American culture is a toddler who has just made the transition from training wheels to big kid bike, accelerating like never before, redefining speed. Except we can’t feel the wind running through our hair as we move forward.

And unlike the undeveloped nations of the world, nature is not a big player in the way we define our culture. Take the tribal areas of New Guinea for instance, who live directly in accordance with their surrounding terrain. They’ve learned the forest like a roadmap and know exactly how to handle themselves in the various calls of the wild. If the world suddenly reverted to how it was 250 years ago (into the far more natural state before mass production), it would be these societies that would fare best. Likewise, if all industry were suddenly to shut down and wilderness were to grow over our machines, we would have to completely readapt for new sources of dependency and very few of us would be able to survive.

We identify ourselves with technology, industry and economic prowess, and sadly, nature has become nothing more than a fixture of setting, stagnant and neglected scenery only possessing aesthetic value. In some way or form, we all need to realize that there is more in nature, whether something of spiritual merit or pantheistic bliss.

Before you cite our abundance of urban greenery, manicured landscape is not nature; nor is anything paved, domesticated or engineered by our own hand. Nature is the cragged and sinister mountain heads, it is the dark tangled mess of roots and branches, it is the dirt and the ugly and the dead. But nature is also the benign and ever-clear, the pubescent freshness of dew, of pure blossoms and birth. Nothing else gives us this dichotomy – nature is one of the few naturally bipolar beauties.

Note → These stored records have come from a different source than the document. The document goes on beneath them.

# The electronic structure of Cs6SrCaEuHg2PbCl18, state by state (part 2 of 3)

The nominal charges in Cs6SrCaEuHg2PbCl18 are Cs +1, Sr +2, Ca +2, Eu +2, Hg +2, Pb +2 and Cl -1. A search with a learned interatomic potential found its low states, of which a few were chosen to stand for the rest. The states were relaxed in DFT (VASP 6.6.1, r²SCAN+rVV10, PAW, a cutoff of 600 eV, no spin-orbit coupling and no U), keeping their symmetry. They were picked by the potential's energies, as the lowest states of the close polymorphs and of some unlike ones, with samples of the orderings, so some low states are left out. The relaxations used a coarser k-mesh than the final energies and bands. Spins started parallel, so other magnetic orders weren't tried here. A structure is given by its space group, its conventional cell in Å and degrees, and one atom of each site, with its Wyckoff position and fractional coordinates. Wave vectors and meshes refer to the primitive cell that was calculated, which isn't always the one printed. An atom's neighbours are those within 1.2 times the distance of its nearest, with each distance scaled by the two atoms' covalent radii, and any within the sum of those radii.

F2-392, an ordering of polymorph F2, has 60 atoms in the cell that was calculated.
Its relaxation, from the learned potential's structure, with the volume in Å³/atom, the pressure in GPa, the largest force in eV/Å and the energy in meV/atom above the last step's:
31.956 +0.46 1.171 +21.74
32.599 -0.05 1.175 +22.52
31.963 +0.38 0.835 +11.88
31.963 +0.32 0.407 +4.51
32.056 +0.18 0.234 +1.73
32.276 0.00 0.317 +0.61
32.406 -0.15 0.385 +2.69
31.956 +0.46 1.171 +21.74
32.599 -0.05 1.175 +22.52
31.963 +0.38 0.835 +11.88
31.963 +0.32 0.407 +4.51
32.056 +0.18 0.234 +1.73
32.276 0.00 0.317 +0.61
32.406 -0.15 0.385 +2.69
32.276 -0.01 0.167 +0.60
31.635 +0.56 0.223 +1.37
32.096 +0.15 0.166 +0.03
32.096 +0.11 0.042 +0.01
32.742 -0.40 0.256 +0.81
32.213 +0.03 0.131 -0.02
32.226 +0.01 0.264 0.00
The relaxation didn't finish. Its last structure:
P1; a 7.560, b 13.299, c 20.609, α 95.0, β 100.5, γ 106.4
Cs 0.717 0.867 0.538
Cs 0.121 0.631 0.614
Cs 0.376 0.882 0.889
Cs 0.811 0.639 0.974
Cs 0.536 0.368 0.704
Cs 0.974 0.112 0.799
Cs 0.232 0.383 0.052
Cs 0.611 0.122 0.118
Cs 0.886 0.401 0.371
Cs 0.288 0.126 0.460
Cs 0.030 0.862 0.199
Cs 0.469 0.627 0.287
Sr 0.171 0.506 0.834
Sr 0.748 0.750 0.750
Ca 0.338 0.996 0.665
Ca 0.507 0.505 0.499
Eu 0.918 0.249 0.583
Eu 0.664 0.998 0.333
Hg 0.089 0.752 0.416
Hg 0.420 0.751 0.084
Hg 0.999 0.996 0.003
Hg 0.845 0.509 0.167
Pb 0.598 0.254 0.917
Pb 0.247 0.251 0.250
Cl 0.040 0.371 0.707
Cl 0.244 0.362 0.546
Cl 0.753 0.395 0.532
Cl 0.579 0.144 0.613
Cl 0.297 0.630 0.960
Cl 0.082 0.101 0.630
Cl 0.208 0.875 0.538
Cl 0.953 0.339 0.889
Cl 0.467 0.415 0.866
Cl 0.272 0.132 0.961
Cl 0.464 0.124 0.785
Cl 0.767 0.101 0.965
Cl 0.876 0.874 0.879
Cl 0.095 0.856 0.717
Cl 0.611 0.907 0.692
Cl 0.383 0.667 0.775
Cl 0.630 0.621 0.621
Cl 0.865 0.587 0.806
Cl 0.553 0.879 0.211
Cl 0.711 0.870 0.047
Cl 0.211 0.884 0.045
Cl 0.137 0.636 0.127
Cl 0.791 0.123 0.459
Cl 0.631 0.622 0.131
Cl 0.726 0.379 0.044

But industrialized “developed” countries brush off this beauty, eradicating it in lieu of the aforementioned businesses and technologies that we base our 21st century lives around. We like to move fast; we are continually unsatisfied with the speed of our feet, digestive tracts and general pace of life. Hypocrisy at its best: we rush through everything we do and then complain that it moves too fast. Time is money. Time is short. Time is unrelenting, and in many cases we make it our enemy.

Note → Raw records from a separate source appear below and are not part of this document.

# The search for the structures of ScTl8FeBr12Cl2

The nominal charges in ScTl8FeBr12Cl2 are Sc +3, Tl +1, Fe +3, Br -1 and Cl -1. A search relaxed 33758 starts, in cells of up to 48 atoms, and found 3457 distinct states, numbered from the lowest. These energies come from a learned interatomic potential, not from DFT, and are for static structures at zero pressure. They are in meV per atom above the lowest state. A structure is given by its space group, its conventional cell in Å and degrees, and one atom of each site, with its Wyckoff position and fractional coordinates. Wave vectors and meshes refer to the primitive cell that was calculated, which isn't always the one printed. An atom's neighbours are those within 1.2 times the distance of its nearest, with each distance scaled by the two atoms' covalent radii, and any within the sum of those radii.

## The course of the search

Of the states, 604 lie within 5 meV/atom of the lowest, 1359 within 10, 1924 within 25, 2725 within 50 and 3451 within 100. After the first search, 3 more lineages each began from starts of their own, and then all were merged. Before the merger the first search ended at +3.2 meV/atom, and the others at +0.6, +0.6 and +6.2. No start reached the lowest state directly: it came from changing or reordering another. Within 50 meV/atom of it, starts reached 2689 states, 2152 of them only once and 139 twice. By the Chao1 estimate about 16532 more in that range were missed.

The lowest energy against the number of starts in 4 independent searches, which ended at 3.2, 0.6, 0.6 and 6.2 meV/atom above the lowest state. The first search's last step came from reordering its atoms. They were then merged, and 3,960 more starts, not shown, found nothing lower. The energy axis is linear up to 1 meV/atom and logarithmic above.

The energy and volume of the 3,457 states that the search relaxed fully, of which 1,982 lie within 30 meV/atom of the lowest. The lowest, S1, has space group P21 and 30.87 Å³/atom. Only the lower starts were followed to the end, so high states are under-counted. A framework's colour marks any state that loosely matches its geometry, in a cell of any size.

## The low-lying structures

S1, with 48 atoms in the cell that was calculated:
P21; a 7.046, b 15.778, c 13.327, α 90.0, β 90.5, γ 90.0
Sc 2a 0.198 0.475 0.751
Tl 2a 0.309 0.043 0.397
Tl 2a 0.749 0.055 0.954
Tl 2a 0.740 0.435 0.959
Tl 2a 0.310 0.442 0.400
Tl 2a 0.266 0.236 0.103
Tl 2a 0.044 0.245 0.548
Tl 2a 0.553 0.241 0.799
Tl 2a 0.756 0.246 0.266
Fe 2a 0.812 0.515 0.256
Br 2a 0.839 0.073 0.410
Br 2a 0.240 0.110 0.901
Br 2a 0.264 0.376 0.910
Br 2a 0.842 0.418 0.411
Br 2a 0.891 0.382 0.718
Br 2a 0.528 0.431 0.193
Br 2a 0.622 0.614 0.366
Br 2a 0.985 0.910 0.839
Br 2a 0.892 0.102 0.710
Br 2a 0.387 0.369 0.633
Br 2a 0.295 0.743 0.971
Br 2a 0.701 0.742 0.654
Cl 2a 0.476 0.557 0.808
Cl 2a 0.004 0.073 0.156
Sc has 6 Br/Cl at 2.45–2.66 Å; Tl has 7 or 8 Br/Cl at 3.14–3.78 Å (uncounted ones from 3.56); Fe has 6 Br at 2.53–2.59 Å.
Volume 30.87 Å³/atom. Energy 0.0 meV/atom.
By those neighbours, no two Sc share an anion; the Tl polyhedra share corners, edges and faces with one another and form a three-dimensional network; no two Fe share an anion. All the bonds between cations and anions together form a three-dimensional network.

S1, at 0.0 meV/atom, seen along a (left) and along c (right), with its conventional cell outlined. Polyhedra are drawn round Sc and Fe, and the bonds of Tl are left out.

S2, with 48 atoms in the cell that was calculated:
Pm; a 7.049, b 15.776, c 13.324, α 90.0, β 90.6, γ 90.0
Sc 2c 0.768 0.232 0.747
Tl 2c 0.880 0.801 0.395
Tl 2c 0.312 0.808 0.955
Tl 2c 0.259 0.300 0.598
Tl 2c 0.827 0.312 0.042
Tl 1a 0.854 0.000 0.103
Tl 1a 0.611 0.000 0.545
Tl 1b 0.320 0.500 0.896
Tl 1b 0.521 0.500 0.448
Tl 1a 0.128 0.000 0.794
Tl 1a 0.337 0.000 0.262
Tl 1b 0.020 0.500 0.198
Tl 1b 0.823 0.500 0.731
Fe 2c 0.381 0.272 0.251
Br 2c 0.412 0.825 0.406
Br 2c 0.831 0.866 0.906
Br 2c 0.730 0.331 0.585
Br 2c 0.324 0.367 0.095
Br 2c 0.460 0.140 0.712
Br 2c 0.099 0.186 0.188
Br 2c 0.189 0.371 0.361
Br 2c 0.675 0.640 0.285
Br 2c 0.585 0.833 0.157
Br 2c 0.954 0.127 0.628
Br 1b 0.878 0.500 0.966
Br 1b 0.273 0.500 0.655
Br 1a 0.288 0.000 0.022
Br 1a 0.868 0.000 0.345
Cl 2c 0.047 0.314 0.803
Cl 2c 0.567 0.669 0.840
Sc has 6 Br/Cl at 2.45–2.67 Å; Tl has 6 to 9 Br/Cl at 3.13–3.81 Å (uncounted ones from 3.53); Fe has 6 Br at 2.53–2.60 Å.
Volume 30.87 Å³/atom. Energy +0.2 meV/atom.
By those neighbours, no two Sc share an anion; the Tl polyhedra share corners, edges and faces with one another and form a three-dimensional network; no two Fe share an anion. All the bonds between cations and anions together form a three-dimensional network.

S2, at +0.2 meV/atom, seen along a (left) and along c (right), with its conventional cell outlined. Polyhedra are drawn round Sc and Fe, and the bonds of Tl are left out.

S3, with 48 atoms in the cell that was calculated:
P1; a 7.055, b 13.331, c 15.764, α 89.9, β 89.9, γ 89.3
Sc 0.623 0.248 0.512
Sc 0.238 0.748 0.013
Tl 0.117 0.397 0.044
Tl 0.679 0.959 0.054
Tl 0.676 0.952 0.432
Tl 0.112 0.395 0.444
Tl 0.744 0.593 0.545
Tl 0.164 0.038 0.550
Tl 0.169 0.043 0.931
Tl 0.740 0.596 0.942
Tl 0.161 0.102 0.251
Tl 0.386 0.545 0.242
Tl 0.693 0.895 0.749
Tl 0.475 0.447 0.740
Tl 0.877 0.796 0.246
Tl 0.669 0.264 0.240
Tl 0.975 0.201 0.741
Tl 0.183 0.734 0.740
Fe 0.242 0.741 0.471
Fe 0.613 0.253 0.970
Br 0.582 0.408 0.068
Br 0.169 0.907 0.112
Br 0.190 0.897 0.376
Br 0.583 0.408 0.413
Br 0.273 0.586 0.569
Br 0.685 0.087 0.610
Br 0.670 0.096 0.876
Br 0.271 0.588 0.913
Br 0.539 0.706 0.386
Br 0.954 0.802 0.554
Br 0.319 0.287 0.883
Br 0.408 0.160 0.077
Br 0.543 0.713 0.104
Br 0.054 0.631 0.372
Br 0.312 0.281 0.604
Br 0.440 0.836 0.577
Br 0.940 0.810 0.925
Br 0.805 0.363 0.871
Br 0.045 0.630 0.117
Br 0.896 0.191 0.056
Br 0.132 0.973 0.741
Br 0.725 0.650 0.743
Br 0.724 0.027 0.244
Br 0.127 0.344 0.245
Cl 0.900 0.191 0.429
Cl 0.799 0.356 0.611
Cl 0.430 0.843 0.913
Cl 0.422 0.154 0.413
Sc has 6 Br/Cl at 2.44–2.66 Å; Tl has 7 to 9 Br/Cl at 3.13–3.79 Å (uncounted ones from 3.56); Fe has 6 Br at 2.53–2.60 Å.
Volume 30.88 Å³/atom. Energy +0.3 meV/atom.
By those neighbours, no two Sc share an anion; the Tl polyhedra share corners, edges and faces with one another and form a three-dimensional network; no two Fe share an anion. All the bonds between cations and anions together form a three-dimensional network.

S3, at +0.3 meV/atom, seen along a (left) and along b (right), with its conventional cell outlined. Polyhedra are drawn round Sc and Fe, and the bonds of Tl are left out.

S4, with 48 atoms in the cell that was calculated:
P-1; a 9.206, b 11.988, c 14.326, α 70.6, β 89.9, γ 89.9
Sc 1c 0.000 0.500 0.000
Sc 1d 0.500 0.000 0.000
Tl 2i 0.247 0.262 0.747
Tl 2i 0.253 0.763 0.747
Tl 2i 0.769 0.494 0.751
Tl 2i 0.894 0.842 0.476
Tl 2i 0.110 0.843 0.978
Tl 2i 0.269 0.011 0.247
Tl 2i 0.391 0.344 0.975
Tl 2i 0.607 0.341 0.479
Fe 1g 0.000 0.500 0.500
Fe 1f 0.500 0.000 0.500
Br 2i 0.084 0.683 0.361
Br 2i 0.909 0.688 0.853
Br 2i 0.734 0.408 0.011
Br 2i 0.766 0.908 0.011
Br 2i 0.075 0.004 0.753
Br 2i 0.569 0.903 0.375
Br 2i 0.931 0.401 0.377
Br 2i 0.591 0.187 0.852
Br 2i 0.416 0.185 0.362
Br 2i 0.241 0.913 0.506
Br 2i 0.259 0.412 0.506
Br 2i 0.575 0.496 0.250
Cl 2i 0.065 0.398 0.883
Cl 2i 0.435 0.896 0.885
Sc has 6 Br/Cl at 2.45–2.67 Å; Tl has 7 or 8 Br/Cl at 3.16–3.78 Å (uncounted ones from 3.85); Fe has 6 Br at 2.51–2.60 Å.
Volume 31.07 Å³/atom. Energy +0.4 meV/atom.
By those neighbours, no two Sc share an anion; the Tl polyhedra share corners, edges and faces with one another and form a three-dimensional network; no two Fe share an anion. All the bonds between cations and anions together form a three-dimensional network.

S4, at +0.4 meV/atom, seen along a (left) and along b (right), with its conventional cell outlined. Polyhedra are drawn round Sc and Fe, and the bonds of Tl are left out.

S5, with 24 atoms in the cell that was calculated:
P-1; a 8.932, b 8.951, c 11.625, α 110.1, β 92.6, γ 118.1
Sc 1d 0.500 0.000 0.000
Tl 1f 0.500 0.000 0.500
Tl 1e 0.500 0.500 0.000
Tl 2i 0.018 0.770 0.752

Time only stops in the woods; just as the trees shed their bark, you may shed your years there too. When surrounded by the majestic wild, you may as well be in any time or space, for although nature changes it also possesses a consistency few other things do. Any virtue, meaning, or need can be found here, and the simplicity of survival purely rests upon Darwinian hierarchy and personal acclimation. This means you can discover your place in the isolated forest, away from influence and discourse.

Christopher McCandless, the man whom the film Into the Wild is based on, had the right idea. Living minimalistically and environmentally will force you to find new ways of confronting issues. We’ve become so dependent on plush, material externalities that we wouldn’t know what to do with ourselves if stripped of these things. Be wary of letting your material possessions define you or speak for your character, as that seems to be consistently happening today. More importantly, don’t be a prisoner of developed culture. There is too much to be seen and too much to experience outside of the sphere of comfort we create for ourselves.

For these reasons, I take nature to be the most important thing we have. It is the last remaining glimpse of a once native and pure world, and it is quickly being forgotten, bulldozed over. I urge you to go explore what’s left of the real beauty the world can still offer you – beauty that can in no way be replicated in a lab or on a screen. The mountains are calling, the remote trails are becoming overgrown, and time is falling away from us all as we rush through life. Use your hours however you wish, but I’ll be away from here as much as I can be, learning pragmatically rather than institutionally, living improvised and striving to better understand our Mother.